Joint Optimization of Pattern, Headway, and Fleet Size of Multiple Urban Transit Lines with Perceived Headway Consideration and Passenger Flow Allocation

Abstract

This study addresses the urban transit pattern design problem, optimizing stop sequences, headways, and fleet sizes across multiple routes and periods simultaneously to minimize user costs (composed of riding, waiting, and transfer times) under operational constraints (e.g., vehicle capacity and fleet size). A destination-labeled multi-commodity network flow (MCNF) formulation is developed to solve the problem at a large scale more efficiently compared to the previous literature. The model allows for flexible pattern options without relying on pre-defined candidate sets and simultaneously considers multiple operational strategies such as express/local services, short-turning, and deadheading.
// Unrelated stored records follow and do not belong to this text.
First-principles data

When WMo$_{2}$Te$_{6}$ (C2/m, monoclinic) (+1.2% biaxial strain in the (001) plane) is calculated with r2SCAN+rVV10, the strain energy is 1.775 meV per atom and the average in-plane normal stress (+ tensile, − compressive) is 0.863 GPa. When PtCo$_{3}$Al (Imm2, orthorhombic) (on the lattice of PtCu3Al) is calculated with r2SCAN meta-GGA, the calculated band gap is 0.00 eV.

r2SCAN+rVV10//rev-vdW-DF2 predicts that H2 on Mo(110) with preadsorbed ethylbenzene (1.1 molecules/nm²) (1.75 nm² cell, PhEt: ethylbenzene) (remark: the same calculation in rev-vdW-DF2 missed its lab check on clean surfaces; it may split as it lands; the clean surface's cell may differ in width) has a ΔE_ads relative to the clean surface (positive = weaker adsorption) of 0.02 eV.
LAK on r2SCAN geometries predicts that an O atom (bonded to 2 In and 2 Ga at 1.89 to 2.45 Å) in amorphous In-Ga-Zn oxide (In:Ga:Zn = 2:1:1) (defect-free, quenched sample 3) (remark: such values missed their lab check; a learned potential made the glass) has a NQCC C_Q for ¹⁷O of 3.00 MHz.
PBEsol on rescaled r2SCAN geometries gives an isolated 1.07 nm thick (111) slab of NiAl (Pm-3m) (13 atomic planes, Al termination on each side, ordered O adsorption on the top surface at 7.1 atoms nm⁻²) a N(E_F) per atom of the conductor of 0.260 states/(eV atom).
rev-vdW-DF2 predicts that the dissociation step *Si(CH3)(CHCH2) → *SiCHCH2 + *CH3 on the (111) facet of Cu (remark: not checked against measurements) has a reaction energy with each species adsorbed separately of 0.87 eV.
ωB97X-D3(BJ) gives the transition state for the gas-phase reaction of Al(CH3)3 with SiF(OH)(OSiH3)2 to give Al(OSiF(OSiH3)2)(CH3)2 and CH4 (singlet path; second reactant: a molecular model of a silanol beside a fluoride; surface modeled: silica) a r_Al–C (breaking bond) of 2.10 angstrom, a Mayer bond order (MBO) of the Al–C bond being broken of 0.74, a r_H–O (breaking bond) of 1.14 angstrom, a Mayer bond order (MBO) of the H–O bond being broken of 0.49, a distance between the Al and O atoms of the bond being made of 1.93 angstrom and a MBO of the forming Al–O bond of 0.52.
ωB97M-V//ωB97X-D3(BJ) gives the fragmentation of gas-phase FeBr(CO)2⁺ to CO⁺ and neutral FeBr(CO) (remark: not checked against measurements) a dissociation energy at 0 K of 7.25 eV.
r2SCAN + T-matrix and Boltzmann transport gives a Mg dopant on an Al site (Mg_Al) in AlN (1×10²⁰ cm⁻³ of defects in the -1 charge state, neglecting phonon-carrier scattering) (remark: this method missed its lab check on dopants that give free carriers) a mean inverse phonon lifetime at 2 THz from the defect mass difference alone of 0.0011 ns⁻¹, a mean inverse phonon lifetime at 3 THz from the defect mass difference alone of 0.0058 ns⁻¹, a mean inverse phonon lifetime at 4 THz from the defect mass difference alone of 0.019 ns⁻¹, a mean inverse phonon lifetime at 6 THz from the defect mass difference alone of 0.13 ns⁻¹, a mean inverse phonon lifetime at 8 THz from the defect mass difference alone of 0.94 ns⁻¹ and a mean inverse phonon lifetime at 12 THz from the defect mass difference alone of 1.8 ns⁻¹.
rev-vdW-DF2 predicts that Ni(CO)3/NiSi(111) with mixed Ni/Si termination (remark: this method missed its lab check; some starts fell apart, so it may be short-lived) has a formation energy (reference phases: Ni(s), CH4(g), H2O(g), H2(g)) of 4.58 eV.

First-principles data

strontium calcium magnesium germanide (SrCaMg8Ge6) (I4/mmm, No. 139) / HSE06 hybrid DFT (remark: doubtful: it includes the strain energy of another functional's geometry) / mixing energy relative to SrMg4Ge3 and CaMg4Ge3 in the P4/mmm structure 1.039 meV atom⁻¹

Computed values

Formula & Space group & Case & Method & Density of states within about 0.2 eV of the Fermi level [states/eV per atom] \\
\hline
HfWO$_4$ & Cmmm, #65 & (100)-oriented surface, thickness t = 6.8 Å & LDA & 0.314 \\
Ti$_2$ZrCN$_2$ & P3m1, #156 & (11$\bar{2}$0)-oriented surface, thickness t = 9.3 Å & LDA & 0.447 \\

Calculations on K2FePu3O12 (C2/m, No. 12) with r2SCAN+U yield a local magnetic moment on Fe of 3.91 Bohr magnetons.
Calculations on Mg6ZnCrO8 (P4/mmm) with r2SCAN+U yield a local magnetic moment on Cr of 3.22 Bohr magnetons.
Calculations on Na3Cr3USe8 (R-3m, No. 166) with r2SCAN meta-GGA yield a local magnetic moment on Cr of 3.03 Bohr magnetons and a local magnetic moment on U of 1.90 Bohr magnetons.
Calculations on Rb2EuCl4 (I4/mmm, No. 139) with r2SCAN+rVV10 yield a local magnetic moment on Eu of 6.82 Bohr magnetons.
With r2SCAN meta-GGA, we obtain for BaCa4Mg2 (Cmmm, No. 65) a local magnetic moment on Ba of 0.09 Bohr magnetons.
Calculations on Zr3NbFe8 (R3m) with r2SCAN meta-GGA yield a local magnetic moment on Nb of -0.86 Bohr magnetons.
Calculations on K2CeU2S6 (C2/m, No. 12) with r2SCAN+rVV10 yield a local magnetic moment on Ce of 1.02 Bohr magnetons and a local magnetic moment on U of 2.25 Bohr magnetons.
Calculations on Al2AmCmO6 (Imm2, No. 44) with r2SCAN meta-GGA yield a local magnetic moment on Am of -5.47 Bohr magnetons and a magnetic moment per Cm site of 6.42 Bohr magnetons.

formula	space group	system	theory	remark	highest optical phonon frequency at Γ [cm-1]
cubic TaBiBa$_{2}$O$_{6}$	-	-	PBEsol	without LO-TO splitting	804
AlTlCu$_{2}$S$_{3}$Se	P1, #1	-	r2SCAN	without LO-TO splitting	412
B$_{2}$PN	R3m, #160	-	LDA	without LO-TO splitting	1008
SnHfS$_{3}$Te	P3m1, #156	-	r²SCAN+D3(BJ)	without LO-TO splitting	320
Li$_{2}$HfI$_{6}$ (lithium hafnium iodide)	P$\bar{3}$1m, #162	-	HSE06+D3	without LO-TO splitting	243
Sr3Hf2PbO9	P-3m1	-	PBEsol0	without LO-TO splitting	873
L10 PtFe	-	-	LDA	without LO-TO splitting	245
NbTaAsP	Pc, #7	under biaxial strain of +1% in the (010) plane	SOGGA	without LO-TO splitting	378
intermetallic Au$_{2}$AgCu	Cmmm, #65	-	HSE06	without LO-TO splitting	189
A15 SnZr$_{3}$	-	-	PET-OMAD-S (machine-learned potential)	without LO-TO splitting	204
Ru$_{4}$La$_{4}$Si$_{3}$Ge	I4mm, #107	pressurized to 1.5 GPa	PBEsol	without LO-TO splitting	361
A15 V3Ga	Pm-3n	+3.6% shear strain between [110] and [001]	r2SCAN	without LO-TO splitting	266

It evaluates perceived headways of joint patterns for passengers, assigns passenger flows to each pattern accordingly, and allows transfers across patterns in different directions. The mixed-integer linear programming (MILP) model is demonstrated with a city-sized network of metro lines in Chicago, IL, USA, achieving near-optimal solutions in hours. The total weighted journey times are reduced by 0.61% and 5.76% under single-route and multi-period multi-route scenarios respectively. The model provides transit agencies with an efficient tool for comprehensive service design and resource allocation, improving service quality and resource utilization without additional operational costs.